Palm oil, cocoa, beef, leather and soya will be banned from being imported into the UK if they have been produced on illegally deforested land, the UK government has announced.

The legislation is part of the Environment Act, passed two years ago, but last week’s announcement is the first time specific commodities have been named.

The ban covers businesses with a global annual turnover of over £50mn that use over 500 tonnes of regulated commodities a year.

While the new law does not include the financial sector, the Treasury must undertake a nine-month review – as stipulated in this year’s Financial Services and Markets Act – “to assess the extent to which regulation of the UK financial system is adequate for the purpose of eliminating the financing of the use of prohibited forest-risk commodities”.

The UK’s environment secretary, Steve Barclay, says the new rules show the country is “cleaning up supply chains to make sure that big businesses in the UK aren’t responsible for illegal deforestation”.

Firms that do not comply could be hit with a range of civil sanctions, including fixed monetary penalties, stop notices and enforcement undertakings.

Tony Juniper, chair of non-departmental public body Natural England, says the commitments are “welcome further steps toward UK environmental leadership, both at home and on the world stage”.

But NGO Global Witness has called attention to the omission of coffee from the list. According to research carried out with supply chain mapping initiative Trase, UK coffee imports were responsible for the loss of an area of forest equivalent to around four times the size of Glastonbury Festival between November 2021 and July 2023.

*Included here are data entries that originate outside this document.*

Relaxed structures from a DFT study of an adlayer of atomic C on N-terminated ε-TaN(10-11)

They can include metastable forms and reference structures, such as a clean host or a free molecule. Learned potentials proposed many of the starting structures, and made any amorphous part.

A slab (C11N48Ta48), relaxed in rev-vdW-DF2 with the first 56 atoms held:
107
Lattice="10.7408 0 0 0 10.4199 0 0 0 25" pbc="T T F"
N 3.712 1.023 6
N 9.083 3.628 6
N 3.712 6.233 6
N 9.083 8.838 6
Ta 5.541 0 6.553
Ta 0.17 2.605 6.553
Ta 5.541 5.21 6.553
Ta 0.17 7.815 6.553
Ta 2.224 0 6.961
N 7.594 0.559 6.961
Ta 7.594 2.605 6.961
N 2.224 3.164 6.961
Ta 2.224 5.21 6.961
N 7.594 5.769 6.961
Ta 7.594 7.815 6.961
N 2.224 8.374 6.961
Ta 9.648 0 7.369
Ta 4.277 2.605 7.369
Ta 9.648 5.21 7.369
Ta 4.277 7.815 7.369
N 0.735 1.023 7.922
N 6.106 3.628 7.922
N 0.735 6.233 7.922
N 6.106 8.838 7.922
N 5.292 1.023 8.447
N 10.662 3.628 8.447
N 5.292 6.233 8.447
N 10.662 8.838 8.447
Ta 7.12 0 9
Ta 1.75 2.605 9
Ta 7.12 5.21 9
Ta 1.75 7.815 9
Ta 3.803 0 9.408
N 9.174 0.559 9.408
Ta 9.174 2.605 9.408
N 3.803 3.164 9.408
Ta 3.803 5.21 9.408
N 9.174 5.769 9.408
Ta 9.174 7.815 9.408
N 3.803 8.374 9.408
Ta 0.486 0 9.816
Ta 5.857 2.605 9.816
Ta 0.486 5.21 9.816
Ta 5.857 7.815 9.816
N 2.315 1.023 10.369
N 7.685 3.628 10.369
N 2.315 6.233 10.369
N 7.685 8.838 10.369
N 6.872 1.023 10.894
N 1.501 3.628 10.894
N 6.872 6.233 10.894
N 1.501 8.838 10.894
Ta 8.7 0 11.447
Ta 3.33 2.605 11.447
Ta 8.7 5.21 11.447
Ta 3.33 7.815 11.447
N 0.008 0.595 11.767
N 5.401 3.189 11.819
N 0.041 5.738 11.837
N 5.364 8.377 11.83
Ta 10.735 2.638 11.857
Ta 5.335 5.229 11.879
Ta 0.04 7.829 11.923
Ta 5.373 10.398 11.857
Ta 2.068 0.051 12.24
Ta 7.463 2.608 12.234
Ta 2.083 5.131 12.287
Ta 7.399 7.856 12.32
N 3.926 1.072 12.773
N 9.221 3.636 12.793
N 9.255 8.937 12.813
N 3.827 6.208 12.91
N 3.031 9.018 13.35
N 8.417 0.961 13.401
N 3.133 3.483 13.373
N 8.489 6.274 13.38
Ta 10.424 0.168 13.757
Be 2.939 37.108 15.483
Cu 2.234 43.316 15.55
Te 4.481 6.108 15.639
Be 2.942 28.266 15.579
Be 2.949 19.428 15.689
Te 4.426 42.079 15.715
Be 2.922 46.815 15.722
Te 4.5 51.716 15.692
Be 2.952 10.584 15.799
Be 2.966 1.652 15.954
Be 5.393 30.422 16.046
Cu 5.223 39.59 15.973
Be 5.398 21.609 16.138
Be 5.399 12.767 16.25
Be 2.831 33.984 16.241
Cu 5.342 49.384 16.195
Be 5.433 3.94 16.322
Be 2.878 25.101 16.34
Te 1.19 35.463 16.386
Be 2.877 16.258 16.45
Te 1.27 26.611 16.523
Be 2.883 7.412 16.562
Te 1.273 17.773 16.635
Te 1.278 8.926 16.747
Te 1.209 45.362 16.753
Sn 1.847 52.349 16.805
Te 1.404 0.036 16.93
Te 4.154 29.142 17.419
Te 4.048 37.957 17.351
Te 4.666 47.317 17.359
Te 4.16 20.329 17.517
Te 4.164 11.483 17.628
Te 4.293 2.575 17.706

A (102) slab (54 Be, 12 Cu, 6 Sn and 72 Te atoms), relaxed in r2SCAN with the first 54 atoms held:
144
Lattice="5.7631 0 0 0 53.5425 0 0 0 25.4416" pbc="T T F"
Te 1.441 10.489 10.687
Be 2.882 17.605 10.78
Te 4.178 51.755 10.783
Te 1.441 24.721 10.873
Be 2.882 31.837 10.966
Te 1.437 38.954 11.056
Be 0 6.089 11.192
Te 4.323 13.212 11.286
Cu 2.882 46.756 11.304
Be 0 20.327 11.38
Te 4.322 27.443 11.473
Be 0 34.558 11.566
Te 4.396 41.678 11.584
Te 1.296 1.089 11.714
Be 2.882 8.816 11.793
Te 1.441 15.934 11.887
Be 2.882 23.049 11.98
Sn 0 49.821 11.98
Te 1.441 30.165 12.073
Be 2.882 37.282 12.167
Te 1.296 45.01 12.246
Te 4.396 4.421 12.376
Be 0 11.54 12.394
Te 4.322 18.656 12.487
Be 0 25.772 12.58
Te 4.323 32.887 12.674
Cu 2.882 52.885 12.656
Be 0 40.009 12.768
Te 1.437 7.145 12.904
Be 2.882 14.262 12.994
Te 1.441 21.378 13.087
Be 2.882 28.494 13.18
Te 4.178 47.886 13.177
Te 1.441 35.61 13.273
Cu 0 2.506 13.353
Te 4.322 9.869 13.5
Sn 2.882 43.144 13.459
Be 0 16.985 13.594
Te 4.322 24.1 13.687
Be 0 31.216 13.78
Te 4.326 38.332 13.877
Te 1.585 51.073 13.879
Be 2.882 5.469 14.006
Te 1.44 12.591 14.101
Cu 0 46.136 14.118
Te 4.467 0.531 14.244
Be 2.882 19.707 14.194
Te 1.441 26.823 14.287
Be 2.882 33.938 14.38
Te 1.367 41.025 14.543
Be 0 8.2 14.608
Te 4.322 15.313 14.701
Be 0 22.429 14.794
Be 2.882 49.2 14.794
Te 1.952 8.878 7.311
Te 4.781 50.008 7.402
Te 1.95 23.045 7.539
Te 1.374 36.851 7.586
Te 4.043 10.83 7.814
Te 1.134 51.895 7.914
Te 4.021 25.018 7.999
Be 2.086 15.847 8.179
Te 4.283 1.544 8.346
Te 4.376 39.673 8.265
Cu 5.68 3.497 8.388
Te 1.301 13.626 8.414
Be 0.674 17.354 8.423
Be 2.061 30.068 8.4
Te 1.291 27.843 8.598
Te 1.827 42.461 8.642
Be 2.649 7.149 8.732
Be 0.661 31.596 8.675
Sn 1.812 45.556 8.772
Cu 5.412 48.017 8.768
Be 0.041 9.52 8.959
Be 2.641 21.314 8.993
Be 2.96 50.605 8.981
Te 4.28 16.504 9.088
Be 2.48 35.567 9.095
Be 5.558 41.487 9.051
Be 0.037 23.732 9.155
Te 1.397 5.18 9.327
Te 4.261 30.724 9.276
Be 0.06 37.903 9.257
Te 4.583 45.725 9.528
Be 2.847 12.163 9.584
Te 1.457 19.341 9.659
Cu 0.088 53.414 9.739
Be 2.844 26.387 9.766
Te 1.451 33.519 9.914
Be 2.893 40.575 9.934
Te 1.762 48.676 10.033
Te 4.445 7.775 10.106
Be 0.014 14.804 10.132
Te 4.451 22.006 10.314
Be 0.007 29.038 10.308
Sn 2.985 2.889 10.407
Cu 0.154 43.487 10.398
Te 4.338 36.26 10.487
Te 4.317 29.525 14.818
Be 0.135 36.783 14.937
Te 1.478 3.738 15.053
Be 2.894 10.999 15.258
Te 1.568 18.028 15.261
Be 2.89 25.228 15.438
Te 4.587 44.283 15.357
Te 1.578 32.259 15.486
Be 2.974 39.58 15.643
Te 4.363 6.483 15.661
Cu 0.12 52.313 15.701
Be 5.724 13.645 15.808
Te 4.336 20.695 15.917
Te 1.623 47.254 15.888
Be 5.718 27.868 15.969
Te 4.478 34.915 16.067
Te 1.398 9.297 16.291
Sn 3.039 1.689 16.372
Be 5.449 4.463 16.45
Be 2.915 16.303 16.417
Cu 0.067 42.285 16.373
Te 4.24 50.363 16.439
Te 1.393 23.532 16.488
Be 5.521 18.723 16.58
Be 2.932 30.474 16.587
Cu 2.493 44.907 16.64
Be 5.517 32.838 16.839
Be 2.812 36.301 16.768
Te 1.299 37.918 16.798
Be 3.553 8.426 16.919
Te 4.188 12.167 16.976
Be 4.963 9.941 17.185
Be 3.551 22.684 17.151
Te 4.172 26.414 17.153
Cu 2.157 51.472 17.172
Be 4.963 24.192 17.394
Te 3.932 40.909 17.439
Te 1.133 15.019 17.575
Te 1.168 0.106 17.694
Te 1.178 29.166 17.723
Sn 0.815 49.289 17.781
Te 4.828 16.99 18.033
Te 1.924 42.889 18.02
Te 4.45 3.242 18.153
Te 4.789 31.134 18.243

A (100) slab (54 Be, 12 Cu, 6 Sn and 72 Te atoms), relaxed in r2SCAN with the first 54 atoms held:
144
Lattice="5.7631 0 0 0 52.2871 0 0 0 25.8062" pbc="T T F"
Te 4.467 4.64 11.317
Te 1.296 47.647 11.317
Te 1.367 8.037 11.388
Te 4.396 44.25 11.388
Te 4.326 10.811 11.459
Te 1.441 13.6 11.463
Te 4.323 16.387 11.462
Te 1.441 19.175 11.462
Te 4.322 21.962 11.462
Te 1.441 24.75 11.462
Te 4.322 27.537 11.462
Te 1.441 30.325 11.462
Te 4.322 33.112 11.462
Te 1.44 35.9 11.462
Te 4.322 38.688 11.463
Te 1.437 41.476 11.459
Te 1.585 1.632 11.607
Te 4.178 50.656 11.607
Be 2.882 0 12.903
Cu 0 3.138 12.903
Sn 2.882 6.202 12.903
Be 0 9.411 12.903
Be 2.882 12.204 12.903
Be 0 14.993 12.903
Be 2.882 17.781 12.903
Be 0 20.568 12.903
Be 2.882 23.356 12.903
Be 0 26.144 12.903
Be 2.882 28.931 12.903
Be 0 31.719 12.903
Be 2.882 34.507 12.903
Be 0 37.294 12.903
Be 2.882 40.083 12.903
Be 0 42.876 12.903
Sn 2.882 46.085 12.903
Cu 0 49.149 12.903
Te 4.178 1.632 14.2
Te 1.585 50.656 14.2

Alexandria Reid, senior global policy advisor at Global Witness, says the organisation welcomes the list of deforestation commodities, but urges it to add coffee and notes the current regulation “leaves the UK lagging far behind the EU, which earlier this year passed its own law covering all deforestation regardless of whether it is illegal in the source country”.

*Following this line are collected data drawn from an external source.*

Ga 11.561 1.106 12.432
O 10.407 2.634 12.544
In 0.008 8.471 12.494
In 6.335 6.565 12.558

A periodic cell (Ga24HIn24O95Zn24, charge +1), relaxed in HSE06:
168
Lattice="12.7998 0 0 0 12.7998 0 0 0 12.7998" pbc="T T T"
In 1.593 2.445 0.041
O 1.669 11.857 0.335
O 4.138 6.402 0.358
O 6.424 8.658 0.361
O 9.645 10.401 0.646
O 11.546 12.314 0.707
In 9.815 6.48 0.825
O 1.903 4.658 0.925
O 11.361 7.725 1.005
Ga 3.499 8.055 0.954
O 12.575 2.017 1.143
O 4.794 3.562 1.06
O 1.681 8.081 1.09
O 4.643 10.803 1.146
O 9.082 4.575 1.243
O 11.759 4.846 1.17
In 3.392 12.525 1.256
Ga 3.707 4.964 1.424
O 5.341 0.559 1.464
O 12.626 9.832 1.534
Ga 0.275 11.577 1.473
O 2.481 1.552 1.695
Ga 6.354 11.767 1.704
Zn 9.685 12.244 1.711
O 6.572 6.154 1.809
In 10.764 3.125 1.883
Ga 5.518 2.258 2.129
Ga 0.502 5.115 2.126
O 7.281 2.866 2.316
Ga 7.579 4.724 2.286
Zn 6.81 8.29 2.333
In 10.578 9.221 2.33
O 8.863 7.898 2.456
O 7.848 12.675 2.525
O 10.292 1.139 2.609
O 4.329 8.205 2.609
Ga 0.765 8.564 2.674
In 0.876 1.552 3.001
O 6.485 10.407 3.033
O 0.523 6.642 3.115
O 3.506 5.199 3.221
O 0.349 12.231 3.22
O 10.14 11.062 3.306
O 0.587 3.737 3.392
In 4.272 10.137 3.377
O 3.319 11.973 3.358
In 8.547 1.715 3.667
O 1.973 9.458 3.838
O 4.967 2.454 3.85
O 12.007 8.759 3.855
O 10.155 3.306 4.032
O 7.83 5.024 4.09
In 4.638 6.665 4.147
In 8.166 11.269 4.074
Zn 2.53 3.832 4.163
Zn 4.01 0.767 4.272
Zn 8.466 7.03 4.257
Ga 12.007 7.019 4.441
O 6.455 7.707 4.372
In 11.212 12.618 4.353
O 2.41 1.895 4.484
Zn 6.272 3.796 4.524
O 10.384 6.293 4.452
Zn 11.981 3.278 4.8
O 12.541 1.44 4.904
In 1.357 11.205 4.939
O 9.171 0.145 5.084
O 7.411 2.414 5.279
O 8.155 9.798 5.445
O 5.441 0.008 5.534
In 9.511 4.699 5.499
O 5.298 5.117 5.521
Zn 1.811 8.312 5.508
O 4.625 10.092 5.503
O 3.373 7.244 5.752
O 0.397 6.988 5.862
In 6.293 8.982 6.03
O 12.188 11.641 5.961
O 2.079 4.085 6.111
O 2.638 12.412 6.146
Ga 6.1 1.558 6.237
In 1.541 1.515 6.258
O 11.96 4.472 6.28
O 8.461 6.433 6.348
Ga 0.79 5.34 6.529
Ga 4.327 11.652 6.477
Zn 3.983 4.232 6.634
O 1.331 9.838 6.598
Zn 6.63 5.894 6.722
Zn 8.705 0.542 6.9
O 4.5 2.354 6.874
Zn 12.164 9.83 7.064
Ga 8.936 9.992 7.104
O 10.399 8.98 7.274
O 9.536 4.012 7.547
Ga 3.835 7.216 7.506
O 5.654 7.525 7.461
Zn 9.733 7.194 7.617
O 7.14 1.374 7.713
H 4.345 1.868 7.72
Zn 11.967 12.699 7.672
O 8.576 11.61 7.803
O 0.515 1.249 7.949
O 7.343 9.381 7.912
O 10.18 0.96 8.175
Zn 11.544 4.732 8.211
O 3.799 5.446 8.154
O 4.864 11.248 8.204
O 6.468 4.891 8.375
O 0.756 5.518 8.396
Zn 1.847 9.828 8.542
Ga 9.946 2.644 8.776
Zn 8.281 4.885 8.826
O 3.079 8.263 8.793
O 11.369 11.275 8.825
O 10.972 6.408 8.912
O 0.077 9.003 8.854
Zn 6.741 11.05 8.914
O 4.273 0.977 9.193
Zn 2.233 4.599 9.155
O 8.483 6.836 9.318
In 6.737 7.979 9.328
Zn 12.797 7.141 9.422
O 11.506 3.255 9.504
In 6.643 1.925 9.583
Ga 5.082 5.143 9.582
Ga 3.932 12.012 9.643
In 9.543 12.179 9.596
In 0.569 2.369 9.728
O 2.236 11.344 9.752
O 8.508 3.079 9.904
Ga 11.52 9.74 9.909
Ga 3.385 2.378 10.005
O 5.038 3.345 10.031
O 7.406 12.559 10.018
O 5.453 6.784 10.477
Ga 9.913 6.871 10.568
O 6.581 9.632 10.641
O 3.207 5.363 10.666
In 3.291 7.479 10.704
O 9.706 10.296 10.707
O 11.297 8.085 10.877
O 1.156 7.19 11.189
Zn 1.097 11.854 11.242
O 0.343 1.005 11.346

The EU’s regulation on deforestation-free products entered into force in June this year, giving traders 18 months to comply. Cattle, cocoa, coffee, palm oil, rubber, soya and wood are all covered.

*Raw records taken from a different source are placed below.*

Ge 6.026 5.797 12.318
Ge 10.043 5.796 12.316
Ge 0.001 9.275 12.318
Ge 4.02 9.275 12.318
Ge 6.026 -3.479 13.131
Ge 10.043 -3.479 13.129
Ge 0.002 -0.001 13.129
Ge 4.018 -0.001 13.129
Ge 8.034 -0.001 13.131
Ge 2.01 3.477 13.129
Ge 6.026 3.477 13.129
Ge 10.042 3.478 13.131
Ge 0.002 6.956 13.131
Ge 4.017 6.956 13.131
Ge 8.034 6.955 13.131
Ge 2.01 10.434 13.13
Ge 6.025 -3.478 15.587
Ge 10.041 -3.479 15.586
Ge 0 -0.001 15.586
Ge 4.016 -0.001 15.586
Ge 8.033 -0.001 15.587
Ge 2.008 3.478 15.586
Ge 6.024 3.478 15.586
Ge 10.041 3.478 15.587
Ge 0.001 6.956 15.587
Ge 4.016 6.956 15.587
Ge 8.033 6.956 15.587
Ge 2.008 10.434 15.587
Ge 10.04 -5.798 16.401
Ge 8.032 -2.32 16.401
Ge 2.007 1.158 16.401
Ge 6.023 1.158 16.401
Ge 10.04 1.158 16.4
Ge -0.001 4.636 16.401
Ge 4.015 4.636 16.401
Ge 8.032 4.636 16.401
Ge 2.007 8.115 16.401
Ge 6.024 8.115 16.4
Ge -0.001 11.593 16.401
Ge 4.015 11.593 16.401
Ge 8.031 -2.319 18.858
Ge 12.047 -2.319 18.858
Ge 2.006 1.159 18.857
Ge 6.022 1.159 18.858
Ge 10.039 1.159 18.856
Ge 4.014 4.637 18.858
Ge 8.03 4.637 18.857
Ge 12.047 4.637 18.858
Ge 2.006 8.116 18.858
Ge 6.022 8.115 18.856
Ge 10.039 8.116 18.857
Ge 4.014 11.594 18.858
Ge 12.046 -4.639 19.672
Ge 6.022 -1.16 19.671
Ge 10.038 -1.16 19.67
Ge 4.013 2.318 19.671
Ge 8.03 2.318 19.67
Ge 12.045 2.318 19.67
Ge 2.005 5.796 19.671
Ge 6.021 5.797 19.67
Ge 10.037 5.796 19.67
Ge 4.014 9.274 19.67
Ge 8.029 9.274 19.67
Ge 2.005 12.753 19.672
Ge 12.046 -4.637 22.126
Ge 6.022 -1.159 22.125
Ge 10.038 -1.158 22.124
Ge 4.014 2.32 22.126
Ge 8.032 2.319 22.124
Ge 12.046 2.318 22.124
Ge 2.006 5.798 22.125
Ge 6.023 5.799 22.124
Ge 10.038 5.797 22.124
Ge 4.015 9.275 22.124
Ge 8.029 9.276 22.123
Ge 2.006 12.754 22.126
Ge 10.035 -3.477 22.939
Relaxed structures: PbTiO3/KNb0.5Sb0.5O3 on KNb0.5Sb0.5O3(001)

Each layer is strained to the substrate's lattice, and an alloy is one ordered cell. In a superlattice, the layers' middles were held while the interfaces relaxed.

Bulk PbTiO3, strained in its (001) plane, started from a⁻a⁻c⁻ tilts (PbTiO3), relaxed in r2SCAN:
{"group": "C2/c", "cell": {"a": 9.61, "b": 5.629, "c": 5.629, "beta": 125.85}, "sites": [["O", "4e", 0, 0.2247, 0.25], ["O", "8f", 0.2362, 0.4998, 0.236], ["Pb", "4e", 0, 0.2529, 0.75], ["Ti", "4d", 0.25, 0.25, 0.5]]}

A superlattice of the two layers (11 K, 6 Nb, 72 O, 13 Pb, 5 Sb and 13 Ti atoms), relaxed in r2SCAN:
120
Lattice="5.629 0 0 0 5.629 0 -0.0005 0 47.188" pbc="T T T"
O 4.213 1.354 0.007
O 4.225 4.156 -0.002
Nb 5.623 0.108 0.072
Ti 2.814 2.96 0.084
K 2.813 0.026 2.002
K 0 2.838 2
O 2.806 2.814 2.003
O 0.01 5.611 2.019
Sb 0 0.001 4.004
O 1.404 1.406 3.983
O 4.225 1.406 3.977
Nb 2.813 2.819 3.973
O 1.406 4.225 3.99
O 4.222 4.225 3.984
K 2.815 0.002 5.973
O 5.627 0.001 5.975
K 0 2.815 5.973
O 2.816 2.813 5.976
Nb 0 0 7.954
O 1.407 1.407 7.954
O 4.222 1.407 7.954
Sb 2.814 2.814 7.954
O 1.407 4.222 7.954
O 4.222 4.222 7.954
O 0 0 9.942
K 2.814 0 9.942
K 0 2.815 9.943
O 2.814 2.814 9.943
Sb 0 0 11.931
O 1.407 1.407 11.931
O 4.221 1.407 11.931
Nb 2.814 2.814 11.931
O 1.407 4.222 11.931
O 4.221 4.222 11.931
O -0.001 0 13.92
K 2.814 0 13.92
K 0 2.814 13.919
O 2.814 2.815 13.919
Nb 0 0.003 15.898
O 1.406 1.409 15.899
O 4.222 1.409 15.902
Sb 2.814 2.817 15.9
O 1.405 4.225 15.9
O 4.223 4.225 15.903
O 0.004 0.008 17.892
K 0 2.822 17.881
O 2.809 2.818 17.877
K 2.814 5.623 17.879
O 1.409 1.414 19.879
O 4.22 1.414 19.865
Nb 2.817 2.789 19.873
O 1.417 4.241 19.886
O 4.212 4.241 19.87
Sb 0 5.627 19.87
O 5.606 0.016 21.835
O 2.829 2.891 21.832
K -0.001 2.782 21.899
Pb 2.821 5.44 22.022
O 1.426 1.45 23.809
Ti 2.81 2.642 23.827
O 1.431 4.313 23.788
O 4.197 4.32 23.831
Ti 0.004 5.5 23.804
O 4.213 1.462 23.859
Pb 0.003 2.539 25.747
O 0.056 0.098 25.756
O 2.76 2.928 25.764
Pb 2.801 5.362 25.765
O 4.24 1.484 27.654
Ti 2.827 2.662 27.716
O 4.21 4.293 27.666
Ti 5.615 5.474 27.715
O 1.398 1.489 27.773
O 1.416 4.301 27.783
O 5.517 0.083 29.661
Pb 0.014 2.62 29.662
O 2.926 2.892 29.662
Pb 2.798 5.435 29.669
O 1.405 1.409 31.502
O 1.408 4.223 31.502
Ti -0.001 0 31.61
Ti 2.814 2.814 31.61
O 4.22 1.406 31.718
O 4.223 4.22 31.718
O 0.143 0 33.557
Pb 2.829 0 33.557
O 2.67 2.814 33.557
Pb 5.614 2.815 33.557
O 4.22 1.406 35.396
O 4.223 4.22 35.396
Ti -0.001 0 35.504
Ti 2.814 2.814 35.504
O 1.405 1.409 35.612
O 1.408 4.223 35.612
Pb 2.799 0 37.452
O 5.485 0 37.452
Pb 0.014 2.814 37.452
O 2.958 2.815 37.452
O 1.414 1.324 39.313
O 1.396 4.14 39.314
Ti 5.614 0.125 39.382
Ti 2.83 2.943 39.4
O 4.218 1.344 39.469
O 4.226 4.16 39.468
Pb 2.803 0.269 41.343
O 2.733 2.696 41.348
Pb 0.016 3.07 41.344
O 0.078 5.514 41.347
Ti 0.001 0.143 43.271
O 1.418 1.318 43.333
O 4.208 1.313 43.256
Ti 2.81 2.968 43.323
O 1.39 4.138 43.334
O 4.243 4.131 43.262
Pb 2.808 0.269 45.228
O 2.854 2.695 45.242
Pb 5.613 3.052 45.235
O 5.596 5.518 45.246
O 1.418 1.35 47.163
O 1.406 4.155 47.159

Global Witness is now calling on the UK government to put the regulation before parliament “as soon as possible” to avoid further delays, as well as to think about expanding the law to include all deforestation.

Tanya Steele, chief executive of the WWF, adds that “illegal deforestation is only part of the picture – with wildlife numbers plummeting and wild habitats facing destruction, we must stop felling forests, full stop”.

“Forests absorb 30% of the carbon we emit from burning fossil fuels, so nature is clearly our greatest ally in tackling climate change,” says Steele.